What is expected |
Going by the review of David Arbury's Alchemy, which record label completed the recording project with the Formalist Quartet? Please give only its name.

Selected text |
....................

Review: New Ovation Music presents David Arbury’s Alchemy

The cover art for David Arbury's AlchemyRecord label New Ovation Music has just completed a modern classical recording project with the Formalist Quartet, nationally acclaimed tenor Kerry Jennings, and other Los Angeles locals on the music of LA-based composer David Arbury. From bottom to top, this showcases the excellence of the Los Angeles music scene. This record features beautiful melodies and lush harmonies. I absolutely recommend headphones and minimal distractions. The recording feels intimate and magical, but you won’t turn iron to gold if you don’t put down your phone.

David Arbury’s aesthetic lies somewhere between Arnold Schoenberg, Franz Schubert, and Iannis Xenakis. This makes sense given his background in music technology, choral composition, and bass and percussion performance. In the notes, Arbury writes, “Alchemy is a collection of music written for different performers in different styles at different times in my life but all of which tries to express a similar idea: that transformation and change are an inherent part of our being no matter our course through life.” This idea of alchemy is evident between works and also within movements of pieces. With each listen, you hear more and deeper connections between the motifs.

....................

Extracted entries |
Relaxed surfaces of InZn5GaO8 (P2/m)

Miller indices refer to the conventional cell with roughly a = 5.7 Å, b = 3.3 Å, c = 19.2 Å, beta = 95.7°. A slab's termination, or an adsorbate's site, needn't be the most stable one. Unless it was free, the lattice is the bulk crystal's, which may come from another functional.

A (001) slab (2 Ga, 2 In, 16 O and 10 Zn atoms), relaxed in r2SCAN:
30
Lattice="3.2629 0 0 0 5.6677 0 0 0 31.6176" pbc="T T F"
O 0 0.092 7.168
O 1.631 2.756 7.243
Ga 0 1.867 7.616
Zn 1.631 4.757 7.554
O 0 1.897 9.526
O 1.631 4.729 9.583
Zn 1.631 2.865 10.177
Zn 0 5.652 10.17
O 0 0.01 12.142
O 1.631 2.833 12.136
Zn 0 1.889 12.764
Zn 1.631 4.728 12.755
O 0 1.889 14.718
O 1.631 4.722 14.714
In 0 0 15.809
In 1.631 2.834 15.809
O 1.631 0.946 16.903
O 0 3.779 16.9
Zn 1.631 0.94 18.863
Zn 0 3.779 18.854
O 1.631 2.834 19.481
O 0 5.658 19.476
Zn 0 0.015 21.447
Zn 1.631 2.803 21.441
O 1.631 0.939 22.034
O 0 3.771 22.092
Ga 0 3.801 24.002
Zn 1.631 0.911 24.064
O 1.631 2.911 24.375
O 0 5.576 24.45

A (110) slab (8 Ga, 8 In, 64 O and 40 Zn atoms), relaxed in r2SCAN:
120
Lattice="6.5398 0 0 -1.7224 19.1305 0 0 0 24.583" pbc="T T F"
O 1.647 1.177 7.191
O 4.904 1.156 7.172
O 1.608 6.376 7.417
O 4.905 6.492 7.448
O 4.903 10.184 7.502
O 1.526 10.28 7.528
Zn 1.577 8.282 7.598
Zn 1.648 2.999 7.691
Zn 4.886 2.962 7.699
Ga 4.888 8.297 7.799
O 1.555 15.412 7.938
O 4.835 15.442 7.914
In 3.275 0.133 8.046
In 0.008 0.156 8.052
Zn 1.557 13.563 8.062
Zn 4.846 13.601 8.057
Zn 0.002 5.768 8.246
O -0.012 3.711 8.295
O 3.277 3.764 8.33
Zn 3.237 5.845 8.264
Ga -0.047 10.617 8.423
Zn 3.203 10.724 8.377
O -0.083 12.626 8.494
O 3.214 12.739 8.588
O 3.257 8.353 8.663
O -0.058 8.505 8.691
Zn -0.075 16.073 8.707
Zn 3.195 16.073 8.696
O -0.083 18.063 8.832
O 3.194 18.065 8.832
O 3.277 1.04 10.01
O 0.01 1.058 10.02
Zn 0.01 3.044 10.244
Zn 3.268 2.997 10.249
O -0.011 5.938 10.289
O 3.288 6.174 10.342
O -0.115 10.625 10.349
O 3.252 10.343 10.409
Zn -0.03 7.909 10.498
Ga 3.254 8.135 10.481
Zn -0.082 13.262 10.53
Zn 3.199 13.359 10.534
O -0.085 15.263 10.606
O 3.203 15.333 10.613
In -0.08 19.003 10.871
In 3.194 19.002 10.873
O 1.65 3.524 11.176
O 4.898 3.478 11.17
Zn 1.653 5.518 11.232
Zn 4.889 5.462 11.234
Zn 1.581 10.747 11.308
Ga 4.836 10.651 11.299
O 1.65 8.25 11.422
O 4.858 8.451 11.372
O 4.806 12.635 11.411
O 1.575 12.766 11.429
Zn 1.548 15.869 11.524
Zn 4.84 15.88 11.535
O 1.554 17.856 11.72
O 4.831 17.856 11.725
O 1.643 0.834 12.858
O 4.919 0.835 12.863
Zn 1.634 2.81 13.048
Zn 4.925 2.822 13.059
O 4.899 5.925 13.154
O 1.667 6.056 13.172
O 1.616 10.24 13.211
O 4.823 10.441 13.161
Zn 4.892 7.943 13.275
Ga 1.638 8.04 13.284
Zn 1.585 13.229 13.349
Zn 4.82 13.173 13.351
O 1.575 15.213 13.413
O 4.823 15.167 13.407
In 1.557 18.819 13.71
In 4.831 18.818 13.712
O 0.019 3.427 13.977
O 3.271 3.357 13.97
Zn 3.274 5.332 14.049
Zn 0.016 5.429 14.053
Ga 3.22 10.556 14.102
Zn -0.037 10.782 14.085
O 0.049 8.066 14.234
O 3.222 8.348 14.174
O 3.186 12.516 14.241
O -0.056 12.752 14.294
Zn -0.076 15.646 14.339
Zn 3.206 15.694 14.334
O -0.076 17.633 14.563
O 3.196 17.651 14.573
O 0.016 0.628 15.751
O 3.279 0.626 15.751
Zn 0.008 2.618 15.876
Zn 3.279 2.618 15.887
O -0.008 10.186 15.892
O 3.216 10.337 15.92
O 3.26 5.952 15.995
O 0.016 6.065 16.089
Zn 3.27 7.967 16.206
Ga -0.02 8.073 16.16
Zn 3.237 12.846 16.319
Zn -0.069 12.923 16.337
O 3.196 14.927 16.253
O -0.055 14.98 16.288
Zn 1.627 5.09 16.526
Zn 4.917 5.127 16.521
In -0.074 18.535 16.531
In 3.198 18.558 16.537
O 4.918 3.278 16.645
O 1.639 3.249 16.669
Ga 1.585 10.394 16.784
Zn 1.587 15.729 16.884
Zn 4.825 15.692 16.892
Zn 4.896 10.409 16.985
O 4.948 8.411 17.055
O 1.571 8.507 17.081
O 1.569 12.199 17.135
O 4.866 12.315 17.166
O 1.57 17.535 17.412
O 4.826 17.514 17.392

A (20-1) slab (8 Ga, 8 In, 64 O and 40 Zn atoms), relaxed in r2SCAN:
120
Lattice="3.2629 0 0 0 38.2471 0 0 0 24.6313" pbc="T T F"
O 1.631 1.197 7.169
O 0 20.246 7.205
O 1.631 6.389 7.371
O 0 25.58 7.463
O 0 29.213 7.461
Zn 1.631 8.28 7.577
O 1.631 10.422 7.618
Zn 1.631 3.018 7.672
Zn 0 22.057 7.714
Ga 0 27.398 7.818
O 0 34.627 7.926
In 0 0.182 8.045
O 1.631 15.352 8.006
In 1.631 19.23 8.088
Zn 0 32.784 8.073
Zn 0 5.825 8.187
Zn 1.631 13.51 8.161
O 0 3.761 8.305
O 1.631 22.837 8.316
Zn 1.631 24.9 8.3
Zn 1.631 29.852 8.319
Ga 0 10.637 8.512
O 1.631 31.875 8.538
O 0 8.556 8.601
O 0 12.622 8.693
O 1.631 27.432 8.717
Zn 1.631 35.234 8.724
Zn 0 16.039 8.763
O 1.631 37.224 8.842
O 0 18.03 8.879
O 0 1.095 10.013
O 1.631 20.162 10.041
Zn 0 3.062 10.227
O 0 6.233 10.249
Zn 1.631 22.139 10.273
O 1.631 25.037 10.344
Ga 0 8.184 10.404
O 0 10.36 10.406
O 1.631 29.698 10.428
Zn 1.631 32.382 10.534
Zn 0 13.379 10.647
Zn 1.631 27.007 10.574
O 1.631 34.39 10.621
O 0 15.351 10.688
In 0 19.004 10.922
In 1.631 38.161 10.867
O 1.631 3.598 11.133
Zn 1.631 5.602 11.163
O 0 22.579 11.219
O 1.631 8.305 11.318
Zn 0 24.558 11.301
Ga 0 29.744 11.323
Zn 1.631 10.78 11.371
O 1.631 12.784 11.51
O 0 27.567 11.457
O 0 31.749 11.459
Zn 0 35.031 11.514
Zn 1.631 15.883 11.631
O 0 37.01 11.718
O 1.631 17.868 11.788
O 1.631 0.88 12.843
O 0 19.985 12.913
Zn 1.631 2.865 13.001
O 1.631 5.964 13.121
Zn 0 21.963 13.117
O 0 25.246 13.172
O 0 29.427 13.174
Zn 1.631 7.968 13.26
O 1.631 10.442 13.313
Ga 0 27.25 13.309
Zn 0 32.437 13.331
O 0 34.415 13.412
Zn 1.631 13.146 13.468
O 1.631 15.149 13.498
In 0 37.991 13.709
In 1.631 18.834 13.764
O 0 3.397 13.943
Zn 0 5.368 13.984
O 1.631 22.604 14.011
Zn 1.631 24.612 14.098
Zn 1.631 29.987 14.057
O 0 8.387 14.225
Ga 0 10.563 14.228
O 1.631 27.297 14.204
O 1.631 31.957 14.288
O 0 12.515 14.382
Zn 0 15.685 14.404
Zn 1.631 34.855 14.359
O 0 17.652 14.618
O 1.631 36.832 14.59
O 0 0.717 15.752
O 1.631 19.771 15.79
Zn 0 2.708 15.868
O 0 6.125 15.938
Zn 1.631 21.76 15.908
O 1.631 29.562 15.914
O 0 10.191 16.03
Ga 0 8.11 16.12
O 1.631 25.12 16.093
O 0 14.986 16.326
Zn 1.631 27.142 16.312
Zn 1.631 32.094 16.332
O 1.631 34.157 16.316
Zn 0 12.922 16.445
Zn 1.631 5.237 16.47
In 1.631 37.765 16.543
O 1.631 3.395 16.625
In 0 18.565 16.586
Zn 0 24.21 16.558
O 0 22.367 16.705
Ga 0 29.596 16.814
Zn 0 34.938 16.917
O 1.631 8.325 17.013
Zn 1.631 15.729 16.959
Zn 1.631 10.467 17.054
O 0 27.781 17.17
O 0 31.414 17.169
O 1.631 12.358 17.26
O 0 36.749 17.427
O 1.631 17.55 17.463

A (010) slab (8 Ga, 8 In, 64 O and 40 Zn atoms), relaxed in r2SCAN with the first 60 atoms held:
120
Lattice="5.6677 0 0 -1.9874 19.1048 0 0 0 25.7601" pbc="T T F"
In 0 0 10.433
O 3.777 1.093 10.433
Zn 3.77 3.046 10.433
O -0.012 3.646 10.433
Zn -0.012 5.607 10.433
O 3.792 6.341 10.433
Ga 3.765 8.295 10.433
O -0.068 8.639 10.433
O 3.748 10.466 10.433
Ga -0.085 10.81 10.433
O -0.111 12.764 10.433
Zn 3.692 13.498 10.433
O 3.692 15.459 10.433
Zn -0.09 16.059 10.433
O -0.096 18.012 10.433
In 2.834 0 12.064
O 0.948 1.094 12.064
Zn 0.951 3.057 12.064
O 2.84 3.697 12.064
Zn 2.834 5.669 12.064
O 0.929 6.178 12.064
Zn 0.908 8.162 12.064
O 2.854 8.464 12.064
O 0.826 10.641 12.064
Zn 2.772 10.943 12.064
O 2.752 12.927 12.064
Zn 0.846 13.436 12.064
O 0.841 15.407 12.064
Zn 2.73 16.048 12.064
O 2.732 18.011 12.064
In 0 0 13.696
O 3.777 1.093 13.696
Zn 3.77 3.046 13.696
O -0.012 3.646 13.696
Zn -0.012 5.607 13.696
O 3.792 6.341 13.696
Ga 3.765 8.295 13.696
O -0.068 8.639 13.696
O 3.748 10.466 13.696
Ga -0.085 10.81 13.696
O -0.111 12.764 13.696
Zn 3.692 13.498 13.696
O 3.692 15.459 13.696
Zn -0.09 16.059 13.696
O -0.096 18.012 13.696
In 2.834 0 15.327
O 0.948 1.094 15.327
Zn 0.951 3.057 15.327
O 2.84 3.697 15.327
Zn 2.834 5.669 15.327
O 0.929 6.178 15.327
Zn 0.908 8.162 15.327
O 2.854 8.464 15.327
O 0.826 10.641 15.327
Zn 2.772 10.943 15.327
O 2.752 12.927 15.327
Zn 0.846 13.436 15.327
O 0.841 15.407 15.327
Zn 2.73 16.048 15.327
O 2.732 18.011 15.327
O 3.927 1.044 7.138
O 3.81 6.57 7.115
O 0.07 8.83 7.051
O 3.611 10.275 7.051
O -0.129 12.534 7.115
O -0.247 18.061 7.138
O 0.007 3.748 7.21
O 3.673 15.356 7.21
In 0 0 7.282
Ga 3.919 8.398 7.285
Ga -0.239 10.706 7.285
Zn -0.261 5.586 7.374
Zn 3.941 13.519 7.374
Zn 4.039 2.887 7.504
Zn -0.358 16.218 7.504
In 2.834 0 8.74
Zn 2.825 5.804 8.736
Zn 0.855 13.301 8.736
O 0.985 1.145 8.794
Zn 1.001 3.139 8.793
O 2.879 3.771 8.759
O 0.912 6.242 8.762
Zn 0.907 8.246 8.754
O 2.851 8.459 8.84
O 0.829 10.646 8.84
Zn 2.773 10.859 8.754
O 2.769 12.862 8.762
O 0.801 15.334 8.759
Zn 2.679 15.965 8.793
O 2.695 17.959 8.794
O 3.819 1.14 16.946
O -0.11 8.571 16.881
O 3.79 10.534 16.881
O -0.139 17.965 16.946
In 0 0 17.042
Zn 3.836 3.147 16.986
O 0.038 3.714 16.974
O 3.75 6.348 16.967
Ga 3.736 8.35 17.015
Ga -0.056 10.755 17.015
O -0.07 12.757 16.967
O 3.642 15.391 16.974
Zn -0.156 15.958 16.986
Zn -0.019 5.785 17.071
Zn 3.699 13.32 17.071
Zn 1.229 2.939 18.271
Zn 2.451 16.166 18.271
Zn 2.566 5.687 18.381
Zn 1.114 13.418 18.381
In 2.834 0 18.471
O 2.858 3.811 18.518
O 0.822 15.294 18.518
O 1.112 1.066 18.603
O 0.891 6.455 18.632
Zn 0.996 8.39 18.556
O 2.933 8.699 18.614
O 0.748 10.406 18.614
Zn 2.685 10.715 18.556
O 2.789 12.649 18.632
O 2.568 18.039 18.603

A (21-1) slab (10 Ga, 10 In, 80 O and 50 Zn atoms), relaxed in r2SCAN with the first 56 atoms held:
150
Lattice="8.6434 0 0 -3.7667 19.1155 0 0 0 25.2666" pbc="T T F"
O 3.103 8.495 10.685
O 3.094 3.731 10.833
Zn 3.09 5.702 10.763
In 3.09 0.036 10.953
Zn -0.677 13.485 11.142
O -0.681 15.456 11.072
O -0.69 10.692 11.22
O -2.527 18.071 11.347
O -0.623 6.233 11.447
Zn -0.636 8.216 11.365
Zn -2.522 16.119 11.417
O 6.107 12.825 11.511
O 8.034 1.153 11.632
Zn -0.608 3.115 11.568
Ga 6.124 10.873 11.596
O 6.135 8.704 11.682
Zn 6.172 5.675 11.825
O 6.172 3.715 11.891
In 6.18 0.072 12.022
Zn 2.421 13.584 12.218
O 2.421 15.543 12.153
Ga 2.469 8.386 12.447
O 2.458 10.555 12.362
O 0.56 18.105 12.412
O 2.486 6.433 12.533
Zn 0.558 16.144 12.476
Zn 2.472 3.139 12.626
O 0.573 13.025 12.597
O 2.476 1.187 12.697
Zn 0.586 11.043 12.679
O 0.64 8.567 12.823
Zn 0.627 5.773 12.902
O 0.63 3.803 12.972
In 0.626 0.107 13.091
O 5.499 15.527 13.21
Zn 5.503 13.557 13.28
O 5.49 10.763 13.359
Zn 5.544 8.287 13.503
O 3.653 18.143 13.485
O 5.557 6.305 13.585
O 3.643 12.897 13.649
Zn 3.658 16.191 13.555
Zn 5.572 3.186 13.706
Ga 3.661 10.944 13.735
O 5.57 1.225 13.77
O 3.672 8.775 13.82
O 3.708 3.787 14.029
Zn 3.709 5.746 13.964
In 3.716 0.143 14.16
O -0.042 15.615 14.291
Zn -0.042 13.655 14.357
O -0.006 10.626 14.5
Ga 0.006 8.457 14.586
Zn -1.905 16.215 14.614
O -1.904 18.177 14.55
O 0.023 6.505 14.671
O 4.303 5.181 7.041
O 4.246 1.149 7.365
Zn 4.175 3.179 7.428
O 2.241 3.399 7.666
In 2.524 0.172 7.847
Zn 2.598 5.305 7.775
O -1.18 10.174 7.968
O -1.235 15.283 7.986
O -2.885 18.075 8.073
O 7.318 6.475 8.205
Zn -1.505 13.459 8.229
Ga -1.452 8.307 8.318
O 5.495 12.6 8.327
O 7.39 1.045 8.423
Zn 5.564 5.65 8.382
O 5.371 8.607 8.537
Zn 5.617 10.7 8.461
Zn -2.76 16.24 8.482
Zn 7.363 2.887 8.728
In 5.546 0.193 8.789
O 5.629 3.609 8.78
O 1.805 15.362 9.023
O 1.774 10.338 9.062
O 0.033 18.071 9.139
O 1.85 6.337 9.192
Zn 1.818 8.338 9.228
Zn 0.053 16.083 9.206
O -0.064 12.644 9.329
Zn 1.641 13.535 9.291
Ga -0.012 10.664 9.366
Zn 1.792 3.079 9.472
O 1.812 1.122 9.609
Zn -0.069 5.801 9.569
O -0.091 8.522 9.586
O -0.013 3.802 9.801
In 4.856 19.095 9.79
Zn 4.85 13.402 9.975
O 4.912 15.446 9.975
O 3.004 18.065 10.209
O 4.95 6.334 10.343
Ga 4.908 8.288 10.302
O 4.886 10.524 10.298
Zn 3.04 16.091 10.288
Zn 2.985 10.893 10.45
Zn 4.917 3.111 10.52
O 3.016 12.908 10.469
O 4.917 1.146 10.617
Zn -1.877 11.153 14.737
Zn 0.027 3.273 14.8
O -1.891 13.169 14.791
O 0.008 1.283 14.908
O 6.837 8.659 15.004
O 6.802 3.916 15.131
Zn 6.801 5.963 15.108
In 6.824 0.185 15.302
O 2.913 10.806 15.433
O 3.072 15.569 15.37
Zn 3.152 13.575 15.487
O 1.184 18.194 15.641
Zn 3.168 8.461 15.732
Zn 1.233 16.217 15.681
Zn 1.386 5.846 15.844
O 3.2 6.449 15.755
Ga 1.186 11.244 15.8
O 1.187 13.119 15.814
O 3.001 1.336 15.914
Zn 2.992 3.343 15.884
O 1.205 8.413 16.049
O 1.215 4.001 16.124
In 1.233 0.172 16.298
Zn 4.41 16.41 16.418
O 6.223 10.817 16.538
O -2.482 15.639 16.512
Zn 5.896 3.131 16.612
Zn -2.615 13.576 16.635
O 4.351 18.255 16.677
O 6.175 6.756 16.829
Ga 6.096 8.648 16.825
Zn 4.589 5.777 16.928
Zn 4.278 11.048 16.922
O 4.243 12.961 16.929
O 6.038 1.294 17.042
O 4.325 9.093 17.141
O 4.319 3.949 17.198
In 4.287 0.313 17.257
Zn 0.25 13.833 17.398
O 0.542 15.672 17.438
O 0.665 10.887 17.523
Zn -1.096 16.571 17.483
Zn 0.352 8.916 17.584
Ga -1.172 11.125 17.834
O -1.193 18.439 17.808
O -1.285 12.942 18.038
O -1.351 9.238 18.272

A (210) slab (10 Ga, 10 In, 80 O and 50 Zn atoms), relaxed in r2SCAN with the first 59 atoms held:
150
Lattice="8.6434 0 0 -1.3032 19.1637 0 0 0 25.5475" pbc="T T F"
O 8.021 6.02 10.757
Zn 3.022 15.921 10.752
O 6.172 3.468 10.917
Zn 8.007 7.999 10.897
O 3.023 17.878 10.908
O -0.69 10.476 11.029
Zn 6.172 5.423 11.071
O 6.135 8.449 11.266
Zn -0.677 13.261 11.263
O 2.476 0.866 11.436
Ga 6.124 10.614 11.423
O -0.681 15.227 11.413
Zn 2.472 2.813 11.584
O 6.107 12.564 11.556
In -0.677 18.912 11.707
Zn 6.121 15.848 11.831
O 2.486 6.097 11.858
O 0.63 3.434 12.001
Ga 2.469 8.047 11.991
O 6.117 17.795 11.979
O 2.458 10.212 12.149
Zn 0.627 5.4 12.151
Zn 2.421 13.238 12.344
O 0.64 8.185 12.385
O 5.57 0.784 12.507
Zn 0.586 10.662 12.518
O 2.421 15.193 12.497
Zn 5.572 2.74 12.662
O 0.573 12.641 12.658
In 2.413 18.829 12.774
O 5.557 5.852 12.89
Zn 0.558 15.754 12.885
Zn 5.544 7.832 13.03
O 0.56 17.71 13.041
O 3.708 3.301 13.05
Zn 3.709 5.255 13.204
O 5.49 10.308 13.162
O 3.672 8.281 13.399
Zn 5.503 13.093 13.396
O 5.499 15.059 13.546
O 0.013 0.698 13.569
Ga 3.661 10.446 13.556
Zn 0.009 2.646 13.717
O 3.643 12.396 13.689
In 5.503 18.745 13.84
O 0.023 5.93 13.991
Zn 3.658 15.68 13.964
O 6.81 3.267 14.134
Ga 0.006 7.88 14.124
O 3.653 17.628 14.112
Zn 6.807 5.233 14.284
O -0.006 10.045 14.282
O 6.82 8.018 14.518
Zn -0.042 13.071 14.477
O 3.107 0.616 14.64
O -0.042 15.025 14.63
Zn 6.766 10.494 14.651
Zn 3.108 2.572 14.795
O 6.753 12.474 14.791
O 7.902 1.332 7.018
O 7.401 6.663 7.544
Zn 7.214 2.871 7.613
O 7.478 10.354 7.721
O 5.679 3.85 7.89
Ga 7.227 8.463 7.861
Zn 5.89 5.681 8.102
O 5.4 8.714 8.12
O 1.886 1.108 8.289
Zn 5.618 10.772 8.273
O 7.378 15.341 8.35
O 5.488 12.66 8.376
Zn 7.142 13.507 8.363
In -0.001 0.118 8.484
O 1.855 6.453 8.613
Zn 1.703 2.916 8.707
O -0.009 3.775 8.77
Zn 0.072 5.787 8.827
Zn 1.822 8.346 8.817
O 1.791 10.328 8.861
O 5.688 18.035 8.861
Zn 5.834 16.205 8.974
O -0.099 8.561 9.179
Ga -0.004 10.649 9.198
O 4.872 1.068 9.396
Zn 4.872 2.977 9.438
O -0.047 12.612 9.36
Zn 1.641 13.531 9.426
O 1.797 15.371 9.376
In 3.116 0.006 9.571
Zn 0.026 16.042 9.624
O 4.968 6.296 9.71
O -0.004 17.994 9.777
O 3.047 3.685 9.865
Zn 3.044 5.696 9.931
Ga 4.919 8.256 9.857
O 4.882 10.398 10.082
Zn 4.847 13.278 10.116
O 3.128 8.315 10.294
Zn 2.976 10.764 10.311
O 8.064 1.018 10.408
O 4.88 15.261 10.383
Zn 8.017 2.983 10.546
O 3 12.747 10.519
In 4.873 19.045 10.543
In -0.056 18.637 14.898
O 3.123 5.732 15.036
Zn 6.747 15.497 14.971
O 1.251 3.198 15.186
Zn 3.157 7.725 15.235
O 6.742 17.488 15.172
O 3 10.204 15.255
Zn 1.275 5.22 15.428
O 1.247 8.093 15.471
Zn 3.088 12.753 15.607
Ga 1.212 10.219 15.688
O 3.036 14.822 15.673
O 6.182 0.501 15.803
O 1.157 12.207 15.834
Zn 6.118 2.494 15.907
In 3.047 18.519 15.945
Zn 4.478 4.949 16.122
Zn 1.228 15.461 16.107
O 4.329 3.093 16.195
O 6.174 5.86 16.197
Ga 6.131 7.848 16.347
O 1.204 17.482 16.32
O 6.233 9.957 16.379
Zn 0.33 2.313 16.606
O 4.342 8.163 16.685
Zn 6.058 12.651 16.714
O 0.561 0.425 16.814
Zn 4.299 10.157 16.75
O 6.103 14.739 16.782
Zn 4.369 15.534 16.827
O 4.26 12.069 16.97
In 6.076 18.345 17.029
O 7.409 3.101 17.241
Zn 7.622 4.962 17.185
O 0.643 5.791 17.185
Zn 0.504 7.69 17.271
O 4.228 17.371 17.283
O 0.738 9.797 17.434
Zn 0.288 12.782 17.467
Ga 7.558 10.033 17.679
O 0.503 14.637 17.719
O 7.298 8.14 17.82
Zn 7.502 15.491 17.882
O 7.389 11.846 18.021
In 0.468 18.365 18.204
O 7.295 17.296 18.376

....................

Reply |
New Ovation Music